Using one specific Billy Elliot actor as a model (“He was hilarious”) and merging him with his own experiences onstage and backstage, Federle created the character of Nate Foster. In Better Nate Than Ever, the intrepid youngster travels to New York for the first time to attend an open audition for a Broadway musical, and improbably gets cast. “Nate was younger than I was, but he was braver,” Federle says.
In the sequel Five Six, Seven Nate!, Nate moves to New York at age 13 to work in the show, allowing Federle to make some wickedly faux-naïf observations about the theatre world. On the first day of rehearsals, he writes, “Hordes of folks hug and kiss and whinny like at a family reunion you might see on a TV show….How could they all know each other already?…Everyone is in all black. Maybe today is a national day of mourning in New York.”
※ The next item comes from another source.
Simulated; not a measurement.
{"formula": "Fr2VCl5F", "space_group": "I4mm", "property": "magnetic ordering temperature, exchange couplings and magnons", "method": {"name": "r²SCAN+U+rVV10 (U = 1 eV on V) fit to collinear orders' energies, with a classical Monte Carlo", "program": "The DFT code and UppASD 6.0.2", "known_error": "On oxides and fluorides with a U it was mostly too low, and came within a quarter of the measured ordering temperature for 7 of 9 in our first test but only 1 of 11 in a second, where it gave 0.1 to 2 times the measured one, and it was far too high for a ferromagnetic iodide."}, "notes": ["These values belong to the calculated collinear order, which may well not be the real one, and another order would have others.", "The couplings are from the energies of collinear orders, with the relaxed crystal held. 10 runs were made, in cells of up to 36 atoms. The k-meshes have 12 to 36 points.", "The Curie–Weiss temperature is much rougher than an ordering temperature, and can have the wrong sign where couplings compete.", "A coupling's neighbours are the number of such pairs that an atom of its first site has, on average.", "With the same couplings, quantum spins S would have mean-field and Curie–Weiss temperatures (S + 1)/S times as large as these classical ones.", "With a U the couplings and magnons may still be too strong. Classical spins order too low, which can hide that in the temperature.", "The values leave out spin–orbit coupling.", "The remaining notes are on the crystal's structure and ground state.", "Nearly all the compounds of Fr from which the hull is built are copies of like elements' compounds, so a missing competing phase is likelier than usual.", "In our tests on five chlorides and bromides, the gap in r²SCAN with a U was up to 1.5 eV too narrow. We have tested no fluoride, whose gap may be several eV too narrow.", "r²SCAN+U+rVV10 can choose the wrong magnetic order, or give one to a crystal that really has none.", "A U can give moments to a compound with one d electron that really has none, as it does the metal SrVO₃, and VO₂, whose ions really pair."], "caution": "Some of these results are doubtful; see the notes after them.", "values": {"neel_temperature_K": 0.67, "mean_field_temperature_K": 1.6, "curie_weiss_temperature_K": -1.7, "model_keeps_the_order": true, "magnon_bandwidth_meV": 0.86, "fastest_magnon_speed_km_per_s": 0.67, "mean_spins_with_what_they_induce_μB": {"V": 1.0}, "chief_couplings": [{"pair": "V–V", "distance_Å": 7.2, "neighbours": 8, "spins": "half opposed", "J_meV": 0.0}, {"pair": "V–V", "distance_Å": 7.28, "neighbours": 4, "spins": "opposed", "J_meV": -0.1}]}, "structure": {"cell": {"a": 7.276, "c": 10.082}, "sites": [["Fr", "4b", 0, 0.5, 0], ["V", "2a", 0, 0, 0.2485], ["Cl", "2a", 0, 0, 0.4775], ["Cl", "8c", 0.2281, 0.2281, 0.2494], ["F", "2a", 0, 0, 0.0728]], "relaxed_in": "r²SCAN+U+rVV10 (U = 1 eV on V)", "starting_structure": "a guess, made by putting other elements into another crystal's structure, with its cell estimated from like compounds, by learned potentials and a fit to DFT's volumes"}, "ground_state": {"method": "r²SCAN+U+rVV10", "program": "dft", "energy_above_hull_meV_per_atom": 1, "magnetic_order": "antiferromagnetic", "kind_of_order_is_decided_in_this_method": false}, "notes_on_the_results": {"notes": ["They are fitted to E = −Σ J e·e over pairs of unit vectors, so a positive J favours parallel spins. There are 2 couplings, out to 7.3 Å, which take in those of longer bonds. The fit misses the energies by 0.00 meV per spin, where those energies span 0.43 meV per spin.", "All of one atom's couplings add up to: V +0.42 meV. In such a sum each counts as positive where it favours this order. In the model, parallel spins lie 0.43 meV per spin above this order, with the structure held.", "In the model this order is stable against every small turn, so no spiral, canting or other order lies lower.", "In one direction its order has next to no stiffness, since its layers or chains are hardly coupled or since couplings cancel, and a lone layer or chain of such spins never quite orders. So the Monte Carlo's figure is only an estimate: the temperature at which the order spreads across the finite sample that was simulated, or across one of its layers. Whether and where the real crystal orders would depend on its anisotropy and on quantum fluctuations, which are left out.", "The magnons are from linear spin-wave theory without anisotropy. The long waves' speed in the slowest direction couldn't be settled.", "The remaining notes are on the crystal's structure and ground state.", "The magnetic order is undecided, since the lowest states are too close to rank with confidence. The spins lie 7.2 Å or more apart and hardly couple, so they would be paramagnetic at all but the lowest temperatures.", "The gap depends on the order: in r²SCAN+U+rVV10 and on the same k-points, another state, with a net moment of 1.0 μB per formula unit, has a gap that is 0.06 eV narrower."]}, "run_times": {"this_property": ["r²SCAN+U+rVV10 single point, 8 runs (spin-polarised): from 26 s (18 atoms, 24 k-points) to 4.1 min (36 atoms, 12 k-points) on 16 vCPUs, summing to 15 min.", "r²SCAN+U+rVV10 single point, 2 runs (18 atoms, 36 k-points, spin-polarised): 2.2 to 3.0 min each on 4 vCPUs (Intel Xeon).", "UppASD, classical Heisenberg Monte Carlo temperature scan with the model's ground state and spin waves (2 spins and 12 couplings per cell, supercells of some thousands of spins): 26 s on 16 vCPUs (AMD EPYC).", "Together these used 4.5 vCPU-hours."]}}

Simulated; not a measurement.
{"formula": "VRuIr6", "space_group": "P4/mmm", "property": "relaxed structure and formation energy", "method": {"name": "r²SCAN", "program": "dft", "known_error": "On alloys and other crystals with few anions or none in our tests, it missed measured formation enthalpies by 0.05 eV per atom and volumes by 1.5% on average. Its competing phases and elements may have used any of our builds. Put on one zero, their energies agreed within 0.13 meV per atom in nine of ten, but about one magnetic run in fifty ended in another state."}, "notes": ["A learned potential took the relaxation's first steps, and DFT finished it. No distortion of lower symmetry was looked for, except any that an order of spins or orbitals brings, so the crystal may be unstable against one.", "The values with spin–orbit coupling rest on a further run, with no atom moved. All the others leave it out.", "The hull is built from a list of measured and predicted phases of these elements, in the same method. Most of those were relaxed by a learned potential and then loosely by DFT, which in a few left the potential's cell as it was.", "In our tests the cohesive energies of 22 transition metals missed by 0.4 eV per atom on average, and a compound carries its elements' errors in proportion.", "The states at the Fermi level are averaged over about 0.1 eV.", "A label such as Ir1 counts that element's sites, in the structure's order.", "The formation energy is relative to bcc V, hcp Ru and fcc Ir.", "Our list of phases has no other structure of this formula, so none was compared."], "structure": {"cell": {"a": 5.402, "c": 3.82}, "sites": [["V", "1a", 0, 0, 0], ["Ru", "1c", 0.5, 0.5, 0], ["Ir", "2f", 0, 0.5, 0], ["Ir", "4k", 0.2489, 0.2489, 0.5]], "relaxed_in": "r²SCAN", "before_relaxation": {"source": "a calculated one from the Alexandria database", "space_group": "P4/mmm", "cell": {"a": 5.442, "c": 3.853}, "sites": [["V", "1a", 0, 0, 0], ["Ru", "1c", 0.5, 0.5, 0], ["Ir", "2f", 0, 0.5, 0], ["Ir", "4k", 0.2486, 0.2486, 0.5]]}}, "values": {"formation_energy_eV_per_atom": -0.252, "energy_above_hull_meV_per_atom": 46, "cohesive_energy_eV_per_atom": 6.97, "band_gap_eV": 0.0, "states_at_fermi_level_per_eV_per_atom": 0.81, "unenhanced_sommerfeld_coefficient_mJ_per_K2_per_mol_of_atoms": 1.9, "density_g_per_cm3": 19.45, "volume_Å3_per_atom": 13.93, "magnetic_order": "none", "formation_energy_with_spin_orbit_eV_per_atom": -0.255, "band_gap_with_spin_orbit_eV": 0.0, "states_at_fermi_level_with_spin_orbit_per_eV_per_atom": 0.8, "dimensions_of_bonding": 3, "is_polar": false, "nearest_neighbours_Å": {"Ir–Ir": 2.69, "Ru–Ir": 2.7, "V–Ir": 2.7}, "neighbours": {"V": "12 Ir at 2.70 Å [cuboctahedron]", "Ru": "12 Ir (4 at 2.70 and 8 at 2.71 Å) [cuboctahedron]", "Ir1": "2 V at 2.70 Å, 2 Ru at 2.70 Å and 8 Ir at 2.70 Å [cuboctahedron]", "Ir2": "8 Ir (2 at 2.69, 4 at 2.70 and 2 at 2.71 Å), 2 V at 2.70 Å and 2 Ru at 2.71 Å [cuboctahedron]"}, "shortest_distances_of_other_pairs_Å": {"V–Ru": 3.82, "V–V": 3.82, "Ru–Ru": 3.82}, "lowest_mixture_of_other_formulas": [{"formula": "VIr3", "space_group": "P6_3/mmc", "share_of_atoms": 0.5, "formation_energy_eV_per_atom": -0.554, "structure_is_from": "the Materials Project"}, {"formula": "RuIr5", "space_group": "Cmmm", "share_of_atoms": 0.375, "formation_energy_eV_per_atom": -0.038, "structure_is_from": "Alexandria"}, {"formula": "RuIr", "space_group": "Pmma", "share_of_atoms": 0.125, "formation_energy_eV_per_atom": -0.052, "structure_is_from": "our own calculations"}], "energy_above_that_mixture_meV_per_atom": 46}, "notes_on_the_results": {"notes": ["The VIr₃ in the mixture lies 19 meV per atom below a measured form, which is in space group Pm-3m (COD 1538096).", "No lower state came from starting with parallel or opposed spins. The first, coarse run had moments, which died in the relaxation."]}, "run_times": {"relaxation_and_ground_state": ["The learned potential PET-OMat, first guess at the structure, which DFT may not use (8 atoms): 8 s on 4 vCPUs (AMD EPYC).", "r²SCAN single point, 11 runs: from 7 s (8 atoms, 320 k-points, light settings) to 36 s (16 atoms, 160 k-points, spin-polarised, light settings) on 4 vCPUs (AMD EPYC), summing to 3.3 min.", "r²SCAN single point (16 atoms, 160 k-points, spin-polarised, light settings): 20 s on 16 vCPUs (AMD EPYC).", "r²SCAN relaxation, 3 runs (8 atoms): from 10 s (784 k-points, 3 steps) to 16 s (320 k-points, spin-polarised, 5 steps) on 16 vCPUs (AMD EPYC), summing to 40 s.", "r²SCAN single point with band energies (8 atoms, 350 k-points, bands at 198 k-points): 14 s on 4 vCPUs (AMD EPYC).", "r²SCAN single point with density of states (8 atoms, 250 k-points, 2,000-point k-mesh for the density of states): 22 s on 4 vCPUs (AMD EPYC).", "r²SCAN+SOC single point with density of states (8 atoms, 250 k-points, 2,000-point k-mesh for the density of states): 25 s on 16 vCPUs (AMD EPYC).", "Together these used 39 vCPU-minutes."]}}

For all the with-it dish, both novels are geared to readers in middle school.
“A literary agent said writing for kids is booming—Harry Potter, Hunger Games,” Federle says. “Middle schoolers get every joke you make, but they’re not jaded.” Federle chose to begin his professional writing career with a novel rather than, say, a play, because “you can write a novel in secret; everything in theatre is so exposed. I was not ready to come out as a writer. You have so much control as a novelist: You’re the writer, the costume designer, the set designer, the director, and the actor.”
After the two Nate novels, Federle collaborated on a children’s picture book, Tommy Can’t Stop, about a hyperactive boy who irritates his family until he starts taking tap-dancing lessons and becomes a star. He then branched out into three drink recipe books with puns as titles: Gone With the Gin, Tequila Mockingbird, and Hickory Daquiri Dock, this last book aimed at parents with young children, which mashes up drink recipes with nursery rhymes (“Old MacDonald Had a Flask”).
His latest book, The Great American Whatever, published in March, is his first Young Adult novel; it’s about a 16-year-old boy who dreams of Hollywood (rather than Broadway), but whose life and that of his family have changed because of a car accident. “The ideal reader for the new book is 16,” says Federle. “It’s a time in my life I’m trying to do over. I wish I had been a better student. I wish I had gone to college. I wish I hadn’t lost myself so much in my first romance as a teenager.”
That said, Federle isn’t just delighted with his new job as a librettist; he’s relieved. “What’s nice about returning to the theatre is, it’s a language I grew up with,” he says. “When you’re writing fiction, it’s all on you.”
The team had been working on Tuck Everlasting for half a dozen years before Nicholaw brought Federle on. “They wanted fresh eyes,” the writer explains. “I feel like I help edit.” His experience writing for young people has also come in handy, he notes: “The first thing you learn when writing for children is you never condescend to them. Winnie is young but intelligent.”
In Babbitt’s 1975 novel (which has been adapted for the big screen twice before), Winnie meets the Tuck family, who long ago drank from a spring that made them immortal. Tim Federle says he can relate: “I became a writer so that my work could live on. It is a type of immortality.”